──────── Provided passage

The University of Mississippi’s 2014 Gilder-Jordan Lecture in Southern Cultural History will feature Jacquelyn Dowd Hall on Wednesday, September 24 at 7 p.m., Nutt Auditorium.
Dr. Jacquelyn Dowd Hall, Julia Cherry Spruill Professor Emeritus, UNC-Chapel Hill, and founding director emeritus of UNC’s Southern Oral History Program, is past President of the Organization of American Historians, the Southern Historical Association, and the Labor and Working Class History Association. Dr. Hall’s research interests include women, labor, and the American South. She is the author of prizewinning books and articles, including Like a Family: The Making of a Southern Cotton Mill World (1987; coauthor); Revolt Against Chivalry: Jessie Daniel Ames and the Women’s Campaign Against Lynching (1979); “Disorderly Women: Gender and Labor Militancy in the Appalachian South,” Journal of American History (1986); and “The Long Civil Rights Movement and the Political Uses of the Past,” Journal of American History 91 (March 2005), now one of the most widely cited and assigned examinations of the movement. In 1999, she was awarded a National Humanities Medal for her leadership of the Southern Oral History Program and her efforts to deepen the nation’s understanding of and engagement with the humanities. She was elected to the American Academy of Arts and Sciences in 2011. In 2013, she received the Mary Turner Lane Award for outstanding contributions to the lives of women at UNC-Chapel Hill. She is currently completing Writing a Way Home: The Lumpkin Sisters, From the Lost Cause to the Popular Front (forthcoming, W.W. Norton).
Organized by the Center for the Study of Southern Culture, the African American Studies Program, Center for Civil War Research, and the Department of History, the Gilder-Jordan Speaker Series is made possible through the generosity of the Gilder Foundation, Inc. The series honors Richard Gilder of New York and his family, as well as his friends, Dan and Lou Jordan of Virginia.

────────────────

Instructions for the task: According to the announcement of the 2014 Gilder-Jordan Lecture, which award did Jacquelyn Dowd Hall receive in 2013?

──────── Data for analysis

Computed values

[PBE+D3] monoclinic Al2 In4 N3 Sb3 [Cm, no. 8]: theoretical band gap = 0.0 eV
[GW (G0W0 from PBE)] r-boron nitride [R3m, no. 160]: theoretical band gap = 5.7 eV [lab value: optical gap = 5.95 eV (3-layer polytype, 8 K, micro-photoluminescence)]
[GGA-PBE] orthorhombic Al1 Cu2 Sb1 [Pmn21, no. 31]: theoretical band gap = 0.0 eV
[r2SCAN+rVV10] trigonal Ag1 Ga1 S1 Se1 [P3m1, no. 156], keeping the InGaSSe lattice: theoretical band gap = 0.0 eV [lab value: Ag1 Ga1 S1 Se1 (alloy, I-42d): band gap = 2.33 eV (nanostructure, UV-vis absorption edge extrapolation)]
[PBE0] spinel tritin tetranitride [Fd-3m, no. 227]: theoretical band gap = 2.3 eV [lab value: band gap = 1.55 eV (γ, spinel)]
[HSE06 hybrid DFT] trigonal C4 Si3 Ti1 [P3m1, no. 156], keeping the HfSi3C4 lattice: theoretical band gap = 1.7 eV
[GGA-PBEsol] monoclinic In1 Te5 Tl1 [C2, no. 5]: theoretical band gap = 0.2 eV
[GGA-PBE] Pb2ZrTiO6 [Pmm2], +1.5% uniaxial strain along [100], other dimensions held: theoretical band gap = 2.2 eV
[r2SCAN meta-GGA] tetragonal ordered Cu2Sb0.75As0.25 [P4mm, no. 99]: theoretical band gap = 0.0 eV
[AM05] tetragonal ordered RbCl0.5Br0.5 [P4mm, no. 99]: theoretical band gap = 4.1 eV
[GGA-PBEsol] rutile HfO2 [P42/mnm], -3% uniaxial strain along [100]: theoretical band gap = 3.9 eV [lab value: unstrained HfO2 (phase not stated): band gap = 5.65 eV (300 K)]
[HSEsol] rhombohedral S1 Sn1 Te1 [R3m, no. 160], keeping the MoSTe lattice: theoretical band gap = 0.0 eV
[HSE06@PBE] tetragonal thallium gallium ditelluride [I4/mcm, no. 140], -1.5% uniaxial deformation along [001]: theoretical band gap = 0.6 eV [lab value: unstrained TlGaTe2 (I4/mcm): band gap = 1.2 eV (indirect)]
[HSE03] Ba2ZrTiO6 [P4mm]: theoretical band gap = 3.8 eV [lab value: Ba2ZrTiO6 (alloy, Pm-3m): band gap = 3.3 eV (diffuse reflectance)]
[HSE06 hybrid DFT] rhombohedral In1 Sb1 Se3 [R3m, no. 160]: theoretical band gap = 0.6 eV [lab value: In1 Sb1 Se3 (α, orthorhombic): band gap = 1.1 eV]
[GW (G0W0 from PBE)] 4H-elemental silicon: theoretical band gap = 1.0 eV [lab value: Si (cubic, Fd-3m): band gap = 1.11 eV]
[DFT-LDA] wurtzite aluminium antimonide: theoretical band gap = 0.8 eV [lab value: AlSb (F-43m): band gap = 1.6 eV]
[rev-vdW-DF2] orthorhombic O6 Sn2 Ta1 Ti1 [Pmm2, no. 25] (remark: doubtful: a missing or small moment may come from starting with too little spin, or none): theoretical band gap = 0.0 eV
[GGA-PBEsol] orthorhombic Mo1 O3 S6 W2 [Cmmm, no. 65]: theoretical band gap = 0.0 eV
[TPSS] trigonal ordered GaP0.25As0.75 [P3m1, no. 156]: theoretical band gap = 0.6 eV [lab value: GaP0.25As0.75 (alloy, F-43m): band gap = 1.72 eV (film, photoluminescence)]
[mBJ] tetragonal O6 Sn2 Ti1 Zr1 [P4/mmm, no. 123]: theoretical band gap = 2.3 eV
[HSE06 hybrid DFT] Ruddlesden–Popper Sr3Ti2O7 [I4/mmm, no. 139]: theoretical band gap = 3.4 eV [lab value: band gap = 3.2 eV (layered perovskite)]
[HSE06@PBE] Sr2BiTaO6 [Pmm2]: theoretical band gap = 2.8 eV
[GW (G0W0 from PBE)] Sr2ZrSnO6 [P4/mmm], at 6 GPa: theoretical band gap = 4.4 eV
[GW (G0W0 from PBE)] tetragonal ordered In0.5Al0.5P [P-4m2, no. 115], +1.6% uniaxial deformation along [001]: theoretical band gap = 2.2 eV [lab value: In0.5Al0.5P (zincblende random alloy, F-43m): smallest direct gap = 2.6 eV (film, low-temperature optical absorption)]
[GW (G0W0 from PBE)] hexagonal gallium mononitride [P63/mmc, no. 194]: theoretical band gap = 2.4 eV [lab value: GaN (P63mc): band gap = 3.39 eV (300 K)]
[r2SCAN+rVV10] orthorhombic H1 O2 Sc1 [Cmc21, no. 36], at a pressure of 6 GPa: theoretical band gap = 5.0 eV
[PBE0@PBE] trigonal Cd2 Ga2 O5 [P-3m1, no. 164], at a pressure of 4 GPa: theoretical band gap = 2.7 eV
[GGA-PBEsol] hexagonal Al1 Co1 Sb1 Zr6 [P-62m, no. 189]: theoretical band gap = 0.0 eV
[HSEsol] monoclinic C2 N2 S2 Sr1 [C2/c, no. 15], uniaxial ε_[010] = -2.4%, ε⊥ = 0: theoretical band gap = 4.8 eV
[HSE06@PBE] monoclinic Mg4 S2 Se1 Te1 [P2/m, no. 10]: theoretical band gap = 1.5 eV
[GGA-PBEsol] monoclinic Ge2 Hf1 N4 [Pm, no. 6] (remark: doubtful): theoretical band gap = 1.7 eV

────────────────

Result for this exercise: The Mary Turner Lane Award.